Why “decoupled” weight decay specifically

Notice we used optax.add_decayed_weights(wd) — not optax.adam(weight_decay=wd). There’s a real distinction:

Coupled WD (l2 reg in the loss): loss += wd * ||p||^2. Adam’s adaptive scaling THEN scales the L2 grad differently per param. WD becomes effectively non-uniform.
Decoupled WD (add_decayed_weights, a.k.a. AdamW): the decay is applied as a separate update step p -= lr * wd * p, independent of Adam’s preconditioner. Uniform across params.

AdamW (decoupled) is the default in modern recipes. optax.adamw is a convenience wrapper for this exact chain.
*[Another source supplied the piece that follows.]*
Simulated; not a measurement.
{"formula": "Ti6Pt7Ga16", "space_group": "Fm-3m", "property": "relaxed structure and formation energy", "method": {"name": "r²SCAN", "program": "dft", "known_error": "On alloys and other crystals with few anions or none in our tests, it missed measured formation enthalpies by 0.05 eV per atom and volumes by 1.5% on average. Its competing phases and elements may have used any of our builds. Put on one zero, their energies agreed within 0.13 meV per atom in nine of ten, but about one magnetic run in fifty ended in another state."}, "notes": ["DFT took every step of the relaxation. No distortion of lower symmetry was looked for, except any that an order of spins or orbitals brings, so the crystal may be unstable against one.", "The values with spin–orbit coupling rest on a further run, with no atom moved. All the others leave it out.", "The hull is built from a list of measured and predicted phases of these elements, in the same method. Most of those were relaxed by a learned potential and then loosely by DFT, which in a few left the potential's cell as it was.", "In our tests the cohesive energies of 22 transition metals missed by 0.4 eV per atom on average, and a compound carries its elements' errors in proportion.", "The states at the Fermi level are averaged over about 0.1 eV.", "A label such as Pt1 counts that element's sites, in the structure's order.", "The formation energy is relative to ω-Ti (lower in r²SCAN than its usual form), fcc Pt and α-Ga.", "Our list of phases has no other structure of this formula, so none was compared."], "values": {"formation_energy_eV_per_atom": -0.592, "energy_above_hull_meV_per_atom": 94, "cohesive_energy_eV_per_atom": 4.5, "band_gap_eV": 0.0, "states_at_fermi_level_per_eV_per_atom": 0.35, "unenhanced_sommerfeld_coefficient_mJ_per_K2_per_mol_of_atoms": 0.84, "density_g_per_cm3": 10.04, "volume_Å3_per_atom": 15.8, "magnetic_order": "none", "formation_energy_with_spin_orbit_eV_per_atom": -0.584, "band_gap_with_spin_orbit_eV": 0.0, "states_at_fermi_level_with_spin_orbit_per_eV_per_atom": 0.36, "dimensions_of_bonding": 3, "is_polar": false, "nearest_neighbours_Å": {"Pt–Ga": 2.51, "Ti–Ga": 2.67}, "neighbours": {"Ti": "8 Ga (4 at 2.67 and 4 at 3.26 Å), 4 Ti at 3.04 Å and 4 Pt at 3.19 Å", "Pt1": "8 Ga at 2.58 Å [cube]", "Pt2": "8 Ga (4 at 2.51 and 4 at 2.67 Å) and 4 Ti at 3.19 Å [distorted icosahedron]", "Ga1": "4 Pt (1 at 2.58 and 3 at 2.67 Å), 6 Ga (3 at 2.80 and 3 at 2.98 Å) and 3 Ti at 3.26 Å", "Ga2": "3 Pt at 2.51 Å, 3 Ti at 2.67 Å and 3 Ga at 2.80 Å"}, "lowest_mixture_of_other_formulas": [{"formula": "PtGa2", "space_group": "Fm-3m", "share_of_atoms": 0.379, "formation_energy_eV_per_atom": -0.63, "structure_is_from": "the Materials Project"}, {"formula": "TiPtGa", "space_group": "P-62c", "share_of_atoms": 0.345, "formation_energy_eV_per_atom": -0.909, "structure_is_by_analogy": true}, {"formula": "TiGa2", "space_group": "I4_1/amd", "share_of_atoms": 0.276, "formation_energy_eV_per_atom": -0.483, "structure_is_from": "the Materials Project"}], "energy_above_that_mixture_meV_per_atom": 94, "lower_form_from_a_second_start": {"space_group": "Fm-3m", "cell": {"a": 12.224}, "sites": [["Ti", "24e", 0.2947, 0, 0], ["Pt", "4a", 0, 0, 0], ["Pt", "24d", 0, 0.25, 0.25], ["Ga", "32f", 0.1241, 0.1241, 0.1241], ["Ga", "32f", 0.3558, 0.3558, 0.3558]]}}, "structure": {"cell": {"a": 12.237}, "sites": [["Ti", "24e", 0.3245, 0, 0], ["Pt", "4a", 0, 0, 0], ["Pt", "24d", 0, 0.25, 0.25], ["Ga", "32f", 0.1217, 0.1217, 0.1217], ["Ga", "32f", 0.3462, 0.3462, 0.3462]], "relaxed_in": "r²SCAN", "before_relaxation": {"source": "a calculated one from the Materials Project", "space_group": "Fm-3m", "cell": {"a": 12.351}, "sites": [["Ti", "24e", 0.3212, 0, 0], ["Pt", "4a", 0, 0, 0], ["Pt", "24d", 0, 0.25, 0.25], ["Ga", "32f", 0.1215, 0.1215, 0.1215], ["Ga", "32f", 0.3458, 0.3458, 0.3458]]}}, "notes_on_the_results": {"notes": ["Started from a learned potential's guess instead, DFT relaxes the crystal into another form, with space group Fm-3m and 15.75 Å³ per atom, which is 5 meV per atom lower, and which the energy above the hull doesn't count. That form is ferromagnetic, with moments of up to 0.16 μB within atomic spheres.", "Neighbours in that form: Ti has 8 Ga (4 at 2.60 and 4 at 2.99 Å) and 4 Pt at 3.10 Å. Pt1 has 8 Ga at 2.63 Å [cube]. Pt2 has 8 Ga (4 at 2.54 and 4 at 2.65 Å) and 4 Ti at 3.10 Å. Ga1 has 4 Pt (1 at 2.63 and 3 at 2.65 Å), 6 Ga (3 at 2.85 and 3 at 3.03 Å) and 3 Ti at 2.99 Å. Ga2 has 3 Pt at 2.54 Å, 3 Ti at 2.60 Å and 3 Ga at 2.85 Å. The shortest Ti–Ti distance is 3.55 Å.", "The other values and the later notes are of the crystal, and not of that form.", "The relaxed crystal is itself among the listed phases, one from the Materials Project, and the Materials Project or the COD lists a sample in its space group.", "No lower state came from starting with parallel or opposed spins."]}, "run_times": {"relaxation_and_ground_state": ["The learned potential PET-MAD, first guess at the structure, which DFT may not use (29 atoms): 19 s on 4 vCPUs (AMD EPYC).", "r²SCAN single point, 9 runs (29 atoms): from 15 s (4×4×4 k-mesh, light settings) to 32 s (3×3×3 k-mesh, spin-polarised) on 4 vCPUs (AMD EPYC), summing to 3.9 min.", "r²SCAN single point, 17 runs: from 10 s (29 atoms, 6×6×6 k-mesh) to 69 s (58 atoms, 32 k-points, spin-polarised, light settings) on 16 vCPUs (AMD EPYC), summing to 10 min.", "r²SCAN relaxation, 4 runs (29 atoms): from 8 s (3×3×3 k-mesh, 4 steps) to 40 s (5×5×5 k-mesh, spin-polarised, 5 steps) on 16 vCPUs (AMD EPYC), summing to 95 s.", "r²SCAN single point with band energies (29 atoms, 5×5×5 k-mesh, bands at 29 k-points): 14 s on 16 vCPUs (AMD EPYC).", "r²SCAN single point with density of states (29 atoms, 4×4×4 k-mesh, 8×8×8 k-mesh for the density of states): 14 s on 16 vCPUs (AMD EPYC).", "r²SCAN+SOC single point with density of states (29 atoms, 4×4×4 k-mesh, 8×8×8 k-mesh for the density of states): 50 s on 16 vCPUs (AMD EPYC).", "Together these used 3.7 vCPU-hours."]}}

tree_map_with_path quick reference

jax.tree_util.tree_map_with_path(fn, tree)

Calls fn(path, leaf) for every leaf. path is a tuple of DictKey(key="...") / SequenceKey(idx=...) / etc. To check whether the path mentions a particular dict key:

any(getattr(k, "key", None) == "kernel" for k in path)

getattr(k, "key", None) gracefully returns None for non-dict path entries, so the comparison just falls through.

Problem

Init nn.Dense(4) with PRNGKey(seed) and x. Build an optimizer that applies decoupled weight decay (optax.add_decayed_weights(wd)) only to the kernel, not the bias, then runs optax.adam(lr).

Run one training step on (x, y) with MSE loss (where y is treated as y.reshape(-1) and matched against model.apply(...).reshape(-1)), then return the post-step loss as [final_loss].

Inputs:

seed: float (cast to int).
x: 2-D (N, D).
y: 1-D (N * 4,) — flattened target matching the Dense(4) output.
lr, wd: floats.

Output: 1-D (1,) — [loss_after_step].